Before combines and tractors, Ukrainian farmers sowed the earth with sickles and scythes. In a joint effort, men and women worked side by side in the fields singing songs about the sun, the grain, the birds, and their aching backs. Ancestors, nature, the holy earth, and bread wove their way into songs meant to drive away inclement weather and bad luck.

While the process of harvest wore bodies and souls to the quick, the reward came on obzhynky, the last day of harvest. The last sheaf of the best grain plucked from the fields was sacred. Reaped, tied, and decorated with flowers and ribbons, the grain sheaf was a mark of good luck and was a fixture in the farmer’s house at Christmas Eve. The last clump of uncut grain was special as well. Stalks were tied and braided, with the roots still in the ground, formed an enclosure where a round loaf of bread was placed. The owner of the homestead bowed to the bread, and in the four directions of the fields, while he prayed for another good year: “Sow and grow, rye and wheat, and all grain, even better than this year.”

In addition to giving thanks to the field for another prosperous year, Ukrainian men selected their queen of their harvest. Standing in the center of a circle with a sickle placed on her left shoulder, the oldest man tied a band of straw around her wait and crowned her with a wreath made of grain and flowers. A symbol of both Mother Earth’s grace, the ceremony marked a hope for marriage for the young woman in the coming year.

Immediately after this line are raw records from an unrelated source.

Simulation summary

[r2SCAN] HfSnO4 (I41md): Hf–O nearest-neighbor distance = 2.07 Å, Sn–O nearest-neighbor distance = 2.07 Å
[r2SCAN] trigonal MgGeTeO₆ (P3̄1c): Ge–O nearest-neighbor distance = 1.90 Å, Te–O nearest-neighbor distance = 1.93 Å, Mg–O nearest-neighbor distance = 2.16 Å
[r2SCAN] tetragonal BaCu₄TiO(PO₄)₄ (P42₁2): P–O nearest-neighbor distance = 1.53 Å, Ti–O nearest-neighbor distance = 1.70 Å, Cu–O nearest-neighbor distance = 1.91 Å, Ba–O nearest-neighbor distance = 2.75 Å
[r2SCAN] Ba4Mg(CN2)4F2 (P21/c): C–N nearest-neighbor distance = 1.23 Å, Mg–N nearest-neighbor distance = 2.18 Å, Ba–F nearest-neighbor distance = 2.57 Å
[r2SCAN+rVV10] monoclinic In₄Se₃S₂ (C2/m): In–S nearest-neighbor distance = 2.61 Å, In–Se nearest-neighbor distance = 2.77 Å
[r2SCAN+U] trigonal Mn₄Nb₂O₉ (P3̄c1): Nb–O nearest-neighbor distance = 1.90 Å, Mn–O nearest-neighbor distance = 2.08 Å
[r2SCAN+rVV10] Hg3CdTe4 (Pmn21): Cd–Te nearest-neighbor distance = 2.82 Å, Hg–Te nearest-neighbor distance = 2.83 Å
[r2SCAN] hexagonal La₃MnInS₇ (P6₃): In–S nearest-neighbor distance = 2.40 Å, Mn–S nearest-neighbor distance = 2.54 Å, La–S nearest-neighbor distance = 2.89 Å
[r2SCAN+rVV10] AcBr3 (P63/m): Ac–Br nearest-neighbor distance = 3.20 Å
[r2SCAN] rhombohedral Mg₃V₂O₈ (R3̄m): V–O nearest-neighbor distance = 1.70 Å, Mg–O nearest-neighbor distance = 2.03 Å
[r2SCAN] orthorhombic SrDy₂O₄ (Pnma): Dy–O nearest-neighbor distance = 2.21 Å, Sr–O nearest-neighbor distance = 2.61 Å
[r2SCAN+U] tetragonal Sr₆FeTi₃O₁₄ (P4mm): Fe–O nearest-neighbor distance = 1.91 Å, Ti–O nearest-neighbor distance = 1.95 Å, Sr–O nearest-neighbor distance = 2.47 Å
[r2SCAN] trigonal LaGeSbO₆ (P312): Ge–O nearest-neighbor distance = 1.91 Å, Sb–O nearest-neighbor distance = 1.98 Å, La–O nearest-neighbor distance = 2.46 Å
[r2SCAN+rVV10] rhombohedral CsNdTe₂ (R3̄m): Nd–Te nearest-neighbor distance = 3.19 Å, Cs–Te nearest-neighbor distance = 3.79 Å
[r2SCAN] YGaTeO6 (P-31c): Te–O nearest-neighbor distance = 1.93 Å, Ga–O nearest-neighbor distance = 1.98 Å, Y–O nearest-neighbor distance = 2.30 Å
[r2SCAN+U] KLiMnO2 (C2/m): Li–O nearest-neighbor distance = 1.94 Å, Mn–O nearest-neighbor distance = 2.02 Å, K–O nearest-neighbor distance = 2.87 Å
[r2SCAN] tetragonal SmAsO₄ (I4₁/amd): As–O nearest-neighbor distance = 1.69 Å, Sm–O nearest-neighbor distance = 2.37 Å
[r2SCAN] monoclinic InCr₃S₅ (C2/m): Cr–S nearest-neighbor distance = 2.35 Å, In–S nearest-neighbor distance = 3.02 Å
[r2SCAN] tetragonal ZnInGaS₄ (I4̄): Ga–S nearest-neighbor distance = 2.28 Å, Zn–S nearest-neighbor distance = 2.34 Å, In–S nearest-neighbor distance = 2.48 Å
[r2SCAN] rhombohedral PdRhO₂ (R3̄m): Pd–O nearest-neighbor distance = 2.00 Å, Rh–O nearest-neighbor distance = 2.03 Å
[r2SCAN] orthorhombic Li₂S₂O₇ (Pnma): S–O nearest-neighbor distance = 1.44 Å, Li–O nearest-neighbor distance = 1.95 Å
[r2SCAN] monoclinic Pb₃Zr₂TiO₉ (Cm): Ti–O nearest-neighbor distance = 1.83 Å, Zr–O nearest-neighbor distance = 2.02 Å, Pb–O nearest-neighbor distance = 2.39 Å
[r2SCAN] SrRh2P2 (I4/mmm): Rh–P nearest-neighbor distance = 2.35 Å, Sr–P nearest-neighbor distance = 3.26 Å
[r2SCAN] tetragonal RhVO₄ (I4₁md): V–O nearest-neighbor distance = 1.80 Å, Rh–O nearest-neighbor distance = 1.94 Å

Perhaps the early 20th century Ukrainian writer, Vasyl Stefanyk, surmised the meaning of harvest and land best when he wrote: “Our destiny is the soil; forsake it and you are lost; cling to it and it will develop all your powers and draw out your very soul in the hollow of its hand; embrace it, subject yourself to it and it will suck the life-blood out of your veins – but in return, you have herds of sheep, and horses and full stock-yards; and for your strength it will give you a cabin full of children and grand-children who laughter is like silver bells and whose cheeks are red as the fruit of the snow-ball tree.”